Primary Sources: Le Morte D’Arthur, Book X Chapter 23
Funny story. One day about a week after Mark and Tristram leave Camelot, a knight and a squire arrive. The squire, notably, looks like someone who has no business being a knight or hanging around with knights. Malory is entirely nonspecific as to what provokes this reaction. Maybe he’s wearing an ironic t-shirt, maybe he’s got facial tattoos, maybe he’s got some physical disabilities.
Anyway.
“Hail, sire,” says the knight. “I respectfully demand you make my squire a knight.”
“What? What is this? Who is he?

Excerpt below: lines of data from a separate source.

With LDA, we obtain for O substituting for N in VWCN [R3m] (25% O) a density of states within about 0.4 eV of the Fermi energy of 0.523 states/eV per atom.
When Pd (Fm-3m) is measured, the work function is 4.99 eV (Richardson value, thermionic emission). With optB86b-vdW, we obtain for hcp palladium(0001) surface [#194] (6.8 Å thick layer) a WF of 5.57 eV.
With r2SCAN, we obtain for a (110)-oriented film of SrCaPBr (ca. 9 Å thick, in the ordered crystal's own setting) an ionization potential of 3.39 eV.
Calculations on a (110)-oriented film of TiTaSi4 (film thickness ~8 Å, plane indexed on the ordered lattice, Ge replacing the outermost Si atoms) with PBE yield a density of states within about 0.2 eV of the Fermi energy of 0.527 states/eV per atom.
Calculations on InGaAlAs3(11-20) surface [#156] (8.3 Å thick layer) with HSE06 yield a computed Eg^dir of 1.851 eV.
Calculations on the (110) surface of Fe2CoNi [P4/mmm] (6.1 Å film) with PBEsol yield a density of states within about 0.2 eV of the Fermi energy of 0.937 states/eV per atom, a DOS spin polarization near EF of -61.27 % and a max. atomic spin moment ms of 2.869 μ_B.
Calculations on a freestanding sheet of PbTl2GeTe2 [#160] (number of layers: 1) with PBE+D3(BJ) (remark: doubtful) yield a WF of 5.24 eV.
Calculations on P substituting for Se (site 7 of 8) in Ta3MoSe8 [#8] (6.25% P doping) with rev-vdW-DF2 yield a density of states within about 0.4 eV of the Fermi energy of 0.597 states/eV per atom.
With PBE, we obtain for CaAg4Bi2 [#166] a density of states within about 0.2 eV of the Fermi energy of 0.179 states/eV per atom, an elastic stiffness constant C11 of 93.30 GPa, an elastic stiffness constant C12 of 43.67 GPa, an elastic stiffness constant C13 of 30.47 GPa, an elastic stiffness constant C33 of 60.25 GPa and an elastic stiffness constant C44 of 4.13 GPa.
Calculations on HZO(100) surface [#59] (7.1 Å thick layer) with WC yield an ionization potential of 5.68 eV.
With PBEsol, we obtain for O substituting for N in chalcopyrite beryllium silicon nitride (1/16 substitution) a cell parameter a of 4.050 Å, a unit-cell parameter c of 8.136 Å, an avg. dopant–NN distance (4 neighbors) of 1.853 Å and a relative change in mean atomic volume of -0.011 %.
Calculations on HfPtSe3Te [#6] with PBE+D3(BJ) yield a cell parameter a of 6.076 Å, a unit cell dimension b of 3.770 Å, a unit-cell parameter c of 12.29 Å, a theoretical density of 8.709 g/cm3, an average nearest-neighbor distance of 2.591 Å and a β (conventional cell) of 90.92 degrees.
Calculations on LuScB2S6 [R-3] with r2SCAN yield a cell parameter a of 6.033 Å and a unit-cell parameter c of 19.12 Å.
With rSCAN, we obtain for In4AlGaP4As2 [C222] a computed E_gap of 1.15 eV.
With r2SCAN, we obtain for ZrTiFe2H2 [#38] (remark: doubtful: it includes the strain energy of another functional's geometry) a ΔHf of -0.08 eV atom⁻¹.
With PBEsol, we obtain for orthorhombic nickel germanide(100) surface (10.6 Å thick layer) an average nearest-neighbor distance of 2.343 Å, a distance between the top and bottom atomic planes of the slab of 9.819 Å and a closest atom–atom distance of 2.305 Å.
Calculations on CaMgS2(10-10) surface [#166] (4.5 Å thick layer) with HSEsol yield a computed E_gap of 3.12 eV.
With r2SCAN, we obtain for H substituting for N (next to 2 Nb and 4 Ti) in Ti2NbVN4 [#47] (12.5% H doping) a density of states within about 0.4 eV of the Fermi energy of 0.543 states/eV per atom.
With PET-OMat-S (machine-learned potential), we obtain for Hf2ZrC3 [#71] a volume of 12.7 Å3/atom.
In experiments on bulk YN (Fm-3m), the smallest direct gap is 1.45 eV (powder, optical absorption edge). With WC, we obtain for the (001) surface of rock-salt YN [Fm-3m] (9.8 Å film) a computed Eg^dir of 0.185 eV.
With LDA, we obtain for CsK3 [#123] a volume of 63.2 Å3/atom.
Calculations on OsRuAl4(100) surface [#12] (16.7 Å thick layer) with MS2 (remark: doubtful: it includes the strain energy of another functional's geometry) yield a specific surface energy of 2.07 J/m^2.
Calculations on a neutral Co-on-Cu antisite (next to 8 Al and 3 Co) in CoAgCu2Al6 [#156] (periodic cell with 30 atoms) with PBEsol yield a density of states within about 0.4 eV of the Fermi energy of 0.245 states/eV per atom.
With optB88-vdW, we obtain for SiSn [#156] a density of states within about 0.4 eV of the Fermi energy of 0.139 states/eV per atom.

Who are you?” I don’t think Arthur has had his coffee yet.
“It’s my brother Sir Aglavale,” cries Lamorak, who is also there. “Eldest son of my father the late King Pellinore!”

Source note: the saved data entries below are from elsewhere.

Computed values

## amorphous Ga-Zn oxide (Ga:Zn = 1:2)
DFT (r2SCAN) results
remark: a learned potential made the glass
mean Ga-O bond distance: 1.869 Å
mean Zn-O bond distance: 1.999 Å
mean CN(Ga): 4.14
mean CN(Zn): 4.07
mean CN(O): 3.51

## AlMe3 adsorbed on α-cristobalite SiO2(101) with 4.9 F per nm², coverage 0.61 per nm², intact
r2SCAN+rVV10 results
remark: not checked against measurements
ΔE_ads relative to ½ Al2(CH3)6(g): 0.03 eV

## amorphous Al2O3 with 7.2×10¹⁴ OH/cm², reaction O-[C3H7Cl2Si]* + MoO2Cl2 → O-MoOCl2(O[C3H7Cl2Si])* at a full inhibitor layer of trichloro(propyl)silane (bound by Si(nPr)Cl3 + H* → SiC3H7Cl2* + HCl; 2.7 per nm²), less one molecule per cell,, 1.11 nm² surface unit cell
r2SCAN+rVV10 results
remark: not checked against measurements; from a constrained structure, not a true saddle; one patch of a glass that a learned potential made; the slab has a lower form
transition-state energy referenced to the reactants at infinite separation: -0.12 eV
barrier height measured from the adsorbed state: 1.01 eV

## single Pt atom on unsupported 1H-phase TaS2 monolayer with one substitutional O at an upper-face S site, at the first-order saddle point of the penetration path
rev-vdW-DF2 results
energy required to deform the sheet: 4.60 eV

## non-crystalline In–Ga–Zn oxide with [In]:[Ga]:[Zn] = 1:4:1, Ga atom (neighbours O at 1.86, 1.92, 1.95, 1.99 and 2.02 Å; nearest metal Ga at 2.83 Å; 2.03 Å from the defect) at an O vacancy (charge +1; the missing O was bonded to 3 Ga; nearest metals Ga at 1.7 Å, Ga at 2.0 Å, Ga at 2.1 Å, Ga at 2.8 Å and Ga at 3.4 Å)
LAK on r2SCAN geometries results
remark: not checked against measurements; a learned potential made the glass; the isotropic part lacks core polarization; this form is never the stable one in HSE06
a_iso for ⁶⁹Ga: 60.0 MHz
⁶⁹Ga hyperfine tensor principal component with the smallest absolute value: 51.0 MHz
intermediate-magnitude principal component of the gallium-69 hyperfine interaction: 51.0 MHz
largest-magnitude principal component of the gallium-69 hyperfine interaction: 77.0 MHz

## aqueous-phase reaction between H2O and Si(SiH3)4 forming Si(OH)(SiH3)3 and SiH4, undissociated solutes at 1 mol L⁻¹ in pure water, no explicit solvent molecules
ωB97M-V/C-PCM//B3LYP-D4 results
remark: checked against only a few measurements
Gibbs free energy of reaction at 25 °C: -51.3 kJ/mol

## elemental silicon (Si), substitutional Li
hybrid DFT (HSE06) results
donor level (+/0) above E_v: 0.18 eV
donor level (+/0) below E_c: 0.96 eV
acceptor level (0/-) above E_v: 0.58 eV
acceptor level (0/-) below E_c: 0.56 eV
lab value: Si (Fd-3m): defect level below the conduction band = 0.033 eV (for Li, 300 K, donor); Si (diamond, Fd-3m): defect level below the conduction band = 0.033 eV (for Li, donor)

## amorphous Si3N4 with 4.3 NH2 and 4.3 NH per nm², trichloro(cyclopentadienyl)hafnium adsorbed on a full inhibitor layer of acetylacetone (enol) (bound by Hacac + NH2* → C5H7O2* + NH3; 3.4 per nm²), less one molecule per cell,, 1.16 nm² cell, gas at 10 Pa
transition-state theory on r2SCAN+rVV10 results
remark: not checked against measurements; one patch of a glass that a learned potential made; the slab has a lower form; with estimated vibrations
log10 θ_eq of the intact molecule at 250 °C, neglecting reactions: -6.8

## single adsorbed Ru atom on Ru(0001) surface-alloyed with W to 25% of the top layer
r2SCAN+rVV10 results
remark: the program warned about an electronic state; the added element's arrangement is assumed
shortest adatom–W bond length at the global-minimum site: 2.35 Å
adatom height at the lowest-energy site, relative to the outermost atom of the clean surface: 1.78 Å
Bader charge at the lowest-energy site: -0.24 e
adatom spin moment magnitude (Hirshfeld) at the preferred adsorption site: 0.00 Bohr magnetons

## Ti(CH3)Cl3/SiH4 thermal ALD process for TiSi2 on Si-terminated TiSi2(111) (C54 phase), doses: 10 Pa for 2 s then 100 Pa for 10 s, with 5 s purges
a mean-field microkinetic model on optB88-vdW//rev-vdW-DF2 (worse than guessing on published processes) results
remark: this model missed its lab check; the model has no sink for the precursor's carbon, so any that stays limits growth; saturation is unsure, as dense layers rebuild the surface; no growth of TiSi2, with solid SiC favoured; that may be false, as this functional puts deposition too far uphill
net number of Si atoms deposited per unit area per cycle at 100 °C: 0.00 atoms/nm²
net number of Ti atoms deposited per unit area per cycle at 100 °C: 0.00 atoms/nm²
net number of Si atoms deposited per unit area per cycle at 200 °C: 0.00 atoms/nm²
net number of Ti atoms deposited per unit area per cycle at 200 °C: 0.00 atoms/nm²
net number of Si atoms deposited per unit area per cycle at 300 °C: 0.00 atoms/nm²
net number of Ti atoms deposited per unit area per cycle at 300 °C: 0.00 atoms/nm²

## dissociative attachment process e + TaHCl2 → Cl + TaHCl⁻ in the gas phase
ωB97M-V//ωB97X-D3(BJ) results
remark: not checked against measurements; a ground state's spin is unsure
thermochemical threshold at 0 K: 3.82 eV

## Si-doped Σ9 (114)[1-10] symmetric tilt grain boundary of fcc Rh, Rh-site substitution, d = 1.1 Å from the GB plane, GB area per solute 1.23 nm²
DFT (r2SCAN) results
remark: this method missed its lab check
solute segregation energy, referenced to a substitutional site in bulk Rh (negative values favour segregation): -0.27 eV

## two-atom system of uncharged O and Mg in free space, lowest-energy electronic solution found, head-on encounter, energy as E_CM
scalar-relativistic CCSD(T) results
remark: not checked against measurements
minimum internuclear distance at a collision energy of 3000 eV: 0.1723 Å

## non-crystalline In–Ga–Zn oxide with [In]:[Ga]:[Zn] = 4:2:3, Zn atom (neighbours O at 1.80, 1.87 and 1.97 Å; nearest metal In at 2.99 Å), quenched, defect-free, sample ID 1
HSE06 ΔSCF on r2SCAN geometries results
remark: not checked against measurements; a learned potential made the glass
Zn 2p binding energy relative to the average for zinc in the defect-free film: 0.83 eV

## Ge dangling bond with mixed back-bonding (two O, one Ge) near GeO2-covered Ge(001), model 2, 1.2 angstroms inside the GeO2 (amorphous) from interface 1
DFT (r2SCAN) results
remark: one site in one model; the same calculation in HSE06 missed its lab check
U_eff (q = 0): -0.17 eV

## regular Si-O bond near the interface of nitrided SiO2 on 4H-SiC(11-20), 0.7 Å into the amorphous SiO2 from interface 1, total charge 0, reaction: Si-O + H2O → Si-OH + H-O
hybrid DFT (HSE06) results
remark: one path at one site in one model; may include a change elsewhere in the stack; not checked against measurements
initial-state energy relative to the isolated neutral site and gas-phase H2O: 0.93 eV
transition-state energy relative to the isolated neutral site and gas-phase H2O: 2.21 eV
E_FS − E(site⁰) − E(H2O, gas): 1.93 eV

“I thought your oldest brother was Sir Tor,” someone says.
“He doesn’t really count as his mother was a sexy milkmaid and wasn’t married to our father,” explains Lamorak.
“Indeed yes,” says Aglavale, who indeed it is. “And I have brought our youngest brother, Percivale, to become a knight.”

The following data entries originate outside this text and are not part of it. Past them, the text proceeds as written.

With PBEsol, we obtain for PtNiAl2 (space group P21) (+1.6% biaxial strain in the (010) plane) (remark: doubtful) a density of states within about 0.2 eV of the Fermi level of 0.227 states/eV per atom.

With r²SCAN, we obtain for Li2CoTiO4 (space group C2/m, No. 12) a largest spin moment on one atom of 2.554 μB.

With LDA, we obtain for Ge2Ga2Te5 (space group P-3m1, No. 164) (-0.8% biaxial strain in the (0001) plane) (remark: doubtful) a density of states within about 0.2 eV of the Fermi level of 0.402 states/eV per atom.

With PET-OMAD-S (machine-learned potential), we obtain for Cu2NCl (space group C2) an energy of formation of 0.3 eV/atom.

Calculations on AlTaCo6 (space group P4/mmm, No. 123) with LDA yield a volume of 11 Å³/atom.

With MACE-MPA-0 (machine-learned potential), we obtain for Sc3InN4 (space group I4/mmm) (remark: without LO-TO splitting) a top optical phonon of 502 cm-1.

Calculations on ordered FeGe0.25Si0.75 (space group R3, No. 146) (+1% biaxial strain in the (0001) plane) with PBE yield a net moment of 0.5 μB/atom.

Calculations on ordered Si2.5Ge0.5C2 (space group P3m1, No. 156) with RPBE yield a density of states within about 0.2 eV of the Fermi level of 0.183 states/eV per atom.

Calculations on Ni3Sn3In (space group Cm) with PBE yield a density of states within about 0.2 eV of the Fermi level of 0.504 states/eV per atom.

Calculations on Ru2Cu (space group Fm-3m) with PBE yield an energy of formation of 1.1 eV/atom.

Calculations on TiMoAl6 (space group Cmmm, No. 65) with AM05 yield a density of states within about 0.2 eV of the Fermi level of 0.259 states/eV per atom.

With WC, we obtain for Tl2CdGeTe4 (space group I-42m, No. 121) (-2% uniaxial strain along [001]) a theoretical band gap of 0.0 eV.

Calculations on Ni2Bi3 (space group P-3m1) (on the lattice of Ni2In3) with PBE yield a mean distance to the nearest neighbour of 2.648 Å and a mean distance from the Bi site to its first shell of neighbours of 2.883 Å.

With PBEsol, we obtain for ZrO2 (space group P42/nmc) (+3% uniaxial strain along [110]) (remark: without LO-TO splitting) a top optical phonon of 632 cm-1. When unstrained ZrO2 (tetragonal, P42/nmc) is measured, the highest zone-centre phonon is 648 cm⁻¹ (powder, Raman spectroscopy).

Calculations on Nb3AlC2 (space group P6_3/mmc, No. 194) with r2SCAN+D3(BJ) yield a density of states within about 0.4 eV of the Fermi level of 0.267 states/eV per atom.

Calculations on ordered Ga0.5In0.5Sb (space group P3m1, No. 156) (+2% biaxial strain in the (0001) plane, other dimensions held) with PET-OMat-S (machine-learned potential) yield an energy relative to the unstrained cell of 7.809 meV/atom and a mean in-plane stress, positive in tension of 1.751 GPa.

With SevenNet-l3i5 (machine-learned potential), we obtain for CaCdMo2O8 (space group I-4, No. 82) (+1% biaxial strain in the (100) plane, other dimensions held) an energy relative to the unstrained cell of 1.444 meV/atom and a mean in-plane stress, positive in tension of 1.693 GPa.

Calculations on c-BN (+3% uniaxial strain along [111], other dimensions held) with CHGNet 0.3.0 (machine-learned potential) (remark: without LO-TO splitting) yield a top optical phonon of 757 cm-1. When unstrained BN (zinc blende, F-43m) is measured, the highest zone-centre phonon is 1055 cm⁻¹ (UV Raman).

With LDA, we obtain for SrAl2HfO6 (space group R32) (on the lattice of BaAl2HfO6) a mean electron mass of 0.60 m_e.

Calculations on In2AlSb2As (space group P3m1) with PBEsol yield a lowest optical phonon at the zone centre (negative if imaginary) of 32.36 cm⁻¹.

Calculations on RuVCN (space group P6_3mc, No. 186) with SevenNet-l3i5 (machine-learned potential) (remark: without LO-TO splitting) yield a top optical phonon of 923 cm-1.

With PBE, we obtain for InSc3O6 (space group Cm, No. 8) a hole mass (harmonic mean over directions) of 2.634 m_e.

With PBEsol, we obtain for ordered Sn0.3Si0.7 (space group I-4m2, No. 119) an energy of formation of 0.1 eV/atom.

Calculations on LiCdIn2 (space group F-43m) with revPBE yield a volume of 24 Å³/atom.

Arthur strokes his beard. “Hmm. Hmm. I get that Pellinore was a good man, for some Merlinesque definition of good, but this kid here doesn’t really seem like knight material.”
“Aw, c’mon sire,” chorus Lamorak and Aglavale. “All the rest of us are knights: us, Tor, our brother Sir Dornar… Percy would feel left out!”
“Oh, fine,” says Arthur. “Sword!”
Someone hands Arthur a sword.
“I knight thee, Sir Percivale de Galis,” says Arthur, giving Percy the tap. “Try not to get yourself killed, okay?”
So Arthur has a big dinner, as per usual, and all the knights attend. They’re seated by their current jousting rankings, which is apparently how Arthur likes it. Arthur’s up front, with Launcelot at his right hand, and Lamorak and other top-tier knights, and it goes on down through the middle ranks, ending up with the mean knights who aren’t very good, and then at the very, very end they seat Percy.
Then a miracle happens! A mute woman declares that Percy should take a seat at the Round Table, specifically the siege perilous! This is a big dramatic thing that Malory totally steps on, though maybe I’m being too hard on him. This mute woman is one of Guenever’s ladies-in-waiting, highborn, never said a word her whole life. She gets up in the middle of dinner, says her spiel. Then she requests a priest, who hears her confession (I guess because she’s mute she never got a chance to do confession) and then she dies.
But before she dies: “Fair knight, take here thy siege, for that siege appertaineth to thee and to none other.” Siege still means seat, in case you’ve forgotten, and there’s been an empty seat (the “siege perilous”) at the Round Table ever since back in Book III when Merlin set it up.
So Percy sits down at the Round Table, and Arthur and everyone marvel at the miracle, and you might think that finally we’re getting to the Grail Quest, but no. There’s another sixty-odd chapters of Book X to slog through.
Next up: Lamorak, who pines for Queen Margawse. Though, given Margawse has a grandson old enough to be a knight and Lamorak is younger than Tor who is the same age as Margawse’s son Gawaine, she must by my math be at least twenty years older than Lamorak, and probably more like thirty. Margawse must be in her mid-50s to 60s. Which doesn’t mean the pairing’s impossible, but you’d think folks would remark on the age disparity.